Sunday, 28 May 2017
I've Just Seen: 1900 (Novecento) (1976)
Director: Bernardo Bertolucci
In 1001 Films, the write-up for Bertolucci's film says it is 'not meant to be entertaining.' I don't require all my films to be entertaining, but devoting 5 hours of my time to a film that makes me work to engage with it it a tall ask. While not without some interesting points, 1900 was a film I finished simply so I could cross it off my list.
As I said, it is not all bad. The cinematography is rather beautiful, taking full advantage of the golden light of rural Italy. The greens and golds of the fields pop on screen, and there is an earthiness to the story, with many shots of animals (though I had to look away from the slaughter scenes). The performances are not bad either, though the English dubbing is distracting.

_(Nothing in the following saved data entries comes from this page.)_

| compound | symmetry | system | functional | work function Φ [eV] |
|---|---|---|---|---|
| Nd4HfMg2B16 | R-3m | (01-12) surface | ML-r2SCAN | 3.36 |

Estimates, from a fitted model

ML-estimated lattice constant a [nm]
Sn2Pd3Se2 [R-3m, No. 166], 0.6153
Sn2PbCa2 [P4/mbm, No. 127], 0.818
Mg3Li9Ba2P7 [P-6, No. 174], 0.5665
Zr2Pt2In0.92Mn0.08Sb [I-42d, No. 122], 0.678
Er16Pt4Co8Pb17O57 [I4/m], 1.020
YNaCl4 [I41/a, No. 88], 0.787
CaK2F4 [I4/mmm, No. 139], 0.5018
CaNa4Sb2 [R-3m, No. 166], 0.5330
Li0.26Ag0.74GaSe2 [I-42d, No. 122], 0.6052
CeSiPd [P63/mmc], 0.4397
NbGaSr2S6 [I4/m, No. 87], 0.828
Ir23Eu6 [Fm-3m, No. 225], 0.649
Ni2MgP2 [I4/mmm, No. 139], 0.3784
Cs2HgNiC6N6 [Fm-3m, No. 225], 1.052
PbCu2Tl2F8 [R-3m, No. 166], 0.671
VCu2Sn [Fm-3m], 0.6143
Mn0.7FeCo0.99Cu0.01O4 [Fd-3m, No. 227], 0.838
Mn8Sb4H2O [I4/mmm, No. 139], 0.4352
Ag0.95Au0.05CrSe2 [R3m, No. 160], 0.3803
Co2Li2BaGe2 [R-3m, No. 166], 0.4664
CuFe0.99Mn0.01O2 [R-3m, No. 166], 0.3062
Cu0.01Ni0.9Bi0.1Sb0.84As0.15S [P213, No. 198], 0.716
InNd3TeO9 [P63, No. 173], 0.945
NNi4.31Ga0.69 [P6/mmm, No. 191], 0.3840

Robert De Niro, Gerard Depardieu and Donald Sutherland are all good, though that is probably down to their being great actors rather than their playing compelling characters.
Almost everyone in this film is hard to like, being either too selfish or too wedded to their own political ideals to really connect with one another. The most human parts of the story are of Alfredo and Olmo's childhoods, where their friendship crosses the class divide. Spending five hours with unpleasant people is no fun.
This film was removed from recent editions of the 1001 films list, and I can see why. Its not as great as some of the films on the list and even less then some that have never been included. If you are a fan of Bertolucci's filmography, it is worth seeing, or if you are interested in representations of Italian political history on screen. I am not, and would much rather spend five hours watching Abel Gance's Napoleon, if I need a political history epic. Or Luchino Visconti's The Leopard.